The appeal came after a magistrate judge's ruling Monday that Madoff could await trial under house arrest rather than in jail.

U.S. District Judge Lawrence McKenna heard the case on Madoff, who is charged with one count of securities fraud for allegedly operating a $50 billion Ponzi scheme that reportedly affected high-profile charities, celebrities, and many other investors.

McKenna said prosecutors failed to show that Madoff was either a danger to the community or a flight risk.

The ruling follows attempts by the prosecutors last week to have Madoff jailed after he mailed more than $1 million worth of diamond-studded jewelry to friends and family.

U.S. Magistrate Judge Ronald Ellis of the U.S. District Court denied prosecutors' attempts to revoke Madoff's bail, so the prosecutors appealed.

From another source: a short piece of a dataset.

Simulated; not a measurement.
{"conductor": "WSi2 (C11b)", "fault": "W-rich antiphase boundary on (0 0 1), with the vector 1/3[0 0 -1]", "series": ["Planar faults in WSi2 (C11b)", "The transition-metal-rich antiphase boundary on (0 0 1), with the vector 1/3[0 0 -1], in C11b conductors"], "method_of_the_energies": "Plane-wave PAW DFT in our DFT code, at 0 K, without vibrations or spin–orbit coupling. The periodic cell has 38 atoms, and two faults about 25 Å apart, which an inversion makes alike. r²SCAN relaxed its atoms (to 0.015 eV/Å, on a coarser mesh, and without the program's test for saddles) and its third vector. The energies are single points on a mesh of 578 k-points in the whole zone, with a Gaussian smearing of 0.15 eV extrapolated to none, and with the search for lower electronic states on. Those in PBEsol and RPBE are on r²SCAN's structures, scaled evenly to each method's own bulk volume. The plane waves fade out smoothly around 450 eV in r²SCAN, 450 eV in PBEsol and 450 eV in RPBE. The fault's energy is the excess over the perfect crystal, on the same k-points in the plane, so that much of their error cancels. This fault is off the crystal's composition, so its energy depends on the chemical potential of Si. It's given at that of elemental Si, the highest possible, at which the compound needn't be stable. It falls by 3.11 J/m² for each eV by which that potential is lower.", "method_of_the_resistance": "Landauer transmission at zero bias between two semi-infinite perfect crystals, from plane-wave PAW DFT in our DFT code, in r²SCAN, PBEsol, LAK (the meta-GGA of Lebeda, Aschebrock and Kümmel) and PBEsol+SOC (with spin–orbit coupling), all on one structure. The junction's potential comes from a slab of 58 atoms, with about 25 Å or more of each crystal, k-points that span 38 Å or more, a Gaussian smearing of 0.1 eV and no search for lower electronic states. The program then solved that slab again with Fermi–Dirac occupations at 300 K, on k-points that it chose for an error of 2% in the resistance (2116 inequivalent ones in r²SCAN, where the table of runs counts the first run's). Each crystal's potential comes from a bulk run of its own. The plane waves fade out smoothly around 330 eV in r²SCAN, 330 eV in PBEsol, 570 eV in LAK and 330 eV in PBEsol+SOC. The conductance per area, G, is averaged over the electrons' energies at 300 K, with the atoms at rest, and is summed over 1,113 inequivalent k-points in r²SCAN, which the program refined. With G₁ and G₂ the perfect crystals' ballistic conductances, the specific resistance is 1/G − (1/G₁ + 1/G₂)/2, a formula that takes the arriving electrons' directions to be randomised. 1 fΩ m² is 10⁻¹⁵ Ω m². The junction is one fault of the periodic cell, cut midway to the next on each side, and not relaxed again.", "structure_found_by": "The crystal above a plane was moved by the vector, which has a part along the normal, so that atomic layers are missing or doubled there. The plane's place was chosen to leave it W-rich. r²SCAN relaxed that from a shaken start, in its smallest repeat. So it's the sharp fault, with no search for a wider or rebuilt one.", "tests": "For four faults in Cu, Ru and NiAl, a cell about 1.5 times as long, on finer meshes, changed the energy by under 1% and the resistance by under 3%. On 15 ordered grain boundaries in 11 conductors, 25 Å of each crystal in the slab changed the resistance by at most 0.5%. We also tested leaving out the program's second, refined self-consistent run. After a Gaussian smearing of 0.1 eV, that changed the resistance by about 1% at most in 15 boundaries of elemental metals, but by 5.5% in copper's coherent twin, which reflects only 3%, and by up to 10% in compounds. With Fermi–Dirac occupations at 300 K and k-points that span 57 Å, it changed by at most 2.5% in 18 small boundaries of six compounds, which include that worst one. As a second code, SIESTA with TBtrans repeated 14 of our smaller general boundaries and faults in PBEsol, on the same structures and by the same formula. Of those, 4 had guests, and all were drawn at random. It hadn't finished 7 more. Our DFT code's whole resistance differed from SIESTA's by a median 1.0%, and by at most 19%.", "lab_check": "We found no usable measurement of the resistance of a boundary or fault in such a compound. On elemental metals' clean boundaries this method missed its lab check, as in earlier studies, since real polycrystals resisted up to several times as much. These energies haven't been compared with measurements.", "geometry": {"r²SCAN_lattice_constants_A": [3.212, 3.212, 7.804], "further_slide_as_it_relaxed_A": 0.0, "Si_atoms_beyond_the_formula's_per_nm2": -19.4}, "doubts": ["Some of these results are doubtful; see the notes after them."], "energy_at_the_chemical_potential_of_elemental_Si_J_m2": {"r²SCAN": 1.471, "PBEsol": 2.056, "RPBE": 1.346}, "resistance": {"r²SCAN": {"specific_resistance_fOhm_m2": 13.7, "conductance_per_fOhm_m2": 0.04749, "perfect_crystal's_ballistic_conductance_per_fOhm_m2": 0.136, "percent_of_channels_reflected": 65.1, "program's_estimate_of_the_k_sum's_error_in_the_conductance_percent": 1.4}, "PBEsol": {"specific_resistance_fOhm_m2": 14.5, "conductance_per_fOhm_m2": 0.04732, "perfect_crystal's_ballistic_conductance_per_fOhm_m2": 0.151, "percent_of_channels_reflected": 68.6, "program's_estimate_of_the_k_sum's_error_in_the_conductance_percent": 1.4}, "LAK": {"specific_resistance_fOhm_m2": 13.8, "conductance_per_fOhm_m2": 0.04617, "perfect_crystal's_ballistic_conductance_per_fOhm_m2": 0.127, "percent_of_channels_reflected": 63.6, "program's_estimate_of_the_k_sum's_error_in_the_conductance_percent": 1.3}, "PBEsol+SOC": {"specific_resistance_fOhm_m2": 16.3, "conductance_per_fOhm_m2": 0.04323, "perfect_crystal's_ballistic_conductance_per_fOhm_m2": 0.147, "percent_of_channels_reflected": 70.6, "program's_estimate_of_the_k_sum's_error_in_the_conductance_percent": 1.4}}, "its_range_across_methods_as_percent_of_their_mean": 17.9, "resistivity_that_one_such_fault_across_a_line_every_10_nm_would_add_uOhm_cm": {"r²SCAN": 137, "PBEsol": 145, "LAK": 138, "PBEsol+SOC": 163}, "copper_by_the_same_methods": {"of": "the mean of six asymmetric high-angle grain boundaries", "specific_resistance_fOhm_m2": {"r²SCAN": 0.184, "PBEsol": 0.184, "LAK": 0.19}, "this_one's_over_that": {"r²SCAN": 74, "PBEsol": 79, "LAK": 73}}, "the_fault": {"about": "In r²SCAN, against the perfect crystal with as many atoms, so that the excess volume and the changes in pairs include the change of composition. An atom is disturbed if its dozen or so nearest neighbours lie, as a root mean square, over 0.26 Å from their places on either side, where one of the wrong element counts as missing.", "repeat's_area_A2": 10.3, "excess_volume_A3_per_A2": 0.35, "disturbed_atoms_per_nm2": 38.8, "thickness_of_their_layer_A": 4.1, "change_in_pairs_within_2.92_A_per_nm2": {"Si–Si": -25.9, "Si–W": -12.9, "W–W": 38.8}, "shortest_distances_A": {"Si–Si": {"here": 2.58, "in_the_bulk": 2.58}, "Si–W": {"here": 2.57, "in_the_bulk": 2.61}, "W–W": {"here": 2.84, "in_the_bulk": 3.21}}, "roomiest_hole's_distance_to_its_atoms_A": {"here": 1.82, "in_the_bulk": 1.74}}, "structure": {"repeat_in_the_plane_A": [[3.2116, 0.0, 0.0], [0.0, 3.2116, 0.0]], "lower_crystal": {"fills_the_heights_below_A": -0.644, "vectors_A": [[0.0, 3.2116, 0.0], [-3.2116, 0.0, 0.0], [1.6058, -1.6058, 3.9019]], "atoms_A": [["W", 0.0, 0.0, 0.0], ["Si", 0.0, 0.0, 2.613], ["Si", 0.0, 0.0, 5.191]]}, "atoms_between_A": [["W", 0.0, 0.0, 0.0], ["Si", 1.606, 1.606, 1.289], ["Si", 0.0, 0.0, 2.614], ["W", 1.606, 1.605, 3.902], ["Si", 0.0, -0.001, 5.193], ["Si", 1.605, 1.605, 6.522], ["W", 0.0, -0.001, 7.805], ["Si", 1.606, 1.605, 9.106], ["Si", 0.0, 0.0, 10.468], ["W", 1.606, 1.605, 11.682], ["W", -0.001, 0.0, 13.379], ["Si", 1.605, 1.605, 14.593], ["Si", 0.0, -0.001, 15.955], ["W", 1.605, 1.605, 17.256], ["Si", 0.0, 0.0, 18.539], ["Si", 1.605, 1.605, 19.868], ["W", 0.0, 0.0, 21.158], ["Si", 1.606, 1.606, 22.446], ["Si", 0.0, 0.0, 23.772], ["W", 1.606, 1.606, 25.06]], "upper_crystal": {"fills_the_heights_above_A": 25.705, "vectors_A": [[0.0, 3.2116, 0.0], [-3.2116, 0.0, 0.0], [1.6058, -1.6058, 3.9019]], "atoms_A": [["W", 1.606, 1.606, 25.06], ["Si", 1.606, 1.606, 27.673], ["Si", 1.606, 1.606, 30.251]]}}, "notes_on_the_results": {"doubts": ["In r²SCAN, PBEsol, LAK and PBEsol+SOC: a crystal has few channels. With 15 to 35 Å of such crystals in the slab, five boundaries' resistances varied by up to 5%, and one fault's by 15%."]}, "run_times": ["r²SCAN relaxation of the bulk, in our DFT code (3 atoms): 50 s on 16 vCPUs (AMD EPYC).", "r²SCAN relaxation of the faulted cell, in our DFT code (38 atoms): 125 s on 16 vCPUs (Intel Xeon).", "r²SCAN single points of the grains' perfect crystals, in our DFT code, 2 runs (3 atoms): 22 to 197 s each on 16 vCPUs (Intel Xeon, Intel Xeon 6975P-C).", "r²SCAN single point of the bicrystal, in our DFT code (38 atoms): 550 s on 16 vCPUs (Intel Xeon 6975P-C).", "PBEsol relaxation of the bulk, in our DFT code, 2 runs (2 to 3 atoms): 7 to 18 s each on one H200.", "PBEsol single point of the bicrystal, in our DFT code (38 atoms): 283 s on 16 vCPUs (Intel Xeon 6975P-C).", "PBEsol single points of the grains' perfect crystals, in our DFT code (3 atoms): 98 s on 16 vCPUs (Intel Xeon 6975P-C).", "RPBE relaxation of the bulk, in our DFT code, 2 runs (2 to 3 atoms): 6 to 15 s each on one H200.", "RPBE single point of the bicrystal, in our DFT code (38 atoms): 483 s on 16 vCPUs (Intel Xeon 6975P-C).", "RPBE single points of the grains' perfect crystals, in our DFT code (3 atoms): 164 s on 16 vCPUs (AMD EPYC 9755).", "r²SCAN relaxation of the bulk, in our DFT code (2 atoms): 6 s on one H200.", "r²SCAN single point of elemental Si, in our DFT code (2 atoms): 7 s on one H100.", "PBEsol single point of elemental Si, in our DFT code (2 atoms): 8 s on one H200.", "RPBE single point of elemental Si, in our DFT code (2 atoms): 7 s on one H200.", "r²SCAN transmission in our DFT code (58 atoms): 27,509 s on 32 vCPUs (Intel Xeon).", "PBEsol transmission in our DFT code (58 atoms): 11,767 s on 32 vCPUs (AMD EPYC).", "transmission in our DFT code, with no result as it passed its time limit: 36,004 s on 32 vCPUs (Intel Xeon).", "LAK transmission in our DFT code (58 atoms): 951 s on one H100.", "PBEsol+SOC transmission in our DFT code (58 atoms): 2,940 s on one H100."]}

Ellis' ruling was met with an uproar from members of the public who resented that Madoff would spend his time before the trial in his Manhattan penthouse apartment instead of a jail cell.

Assistant U.S. Attorney Marc Litt had argued the attempt to send the jewelry packages demonstrated Madoff's willingness to violate conditions of his bail.

Litt said it showed there is no set of conditions, short of detention, that can stop Madoff from further harming the community.

"The issue is whether the defendant can be trusted to live up to the bail conditions set by the court," Litt said.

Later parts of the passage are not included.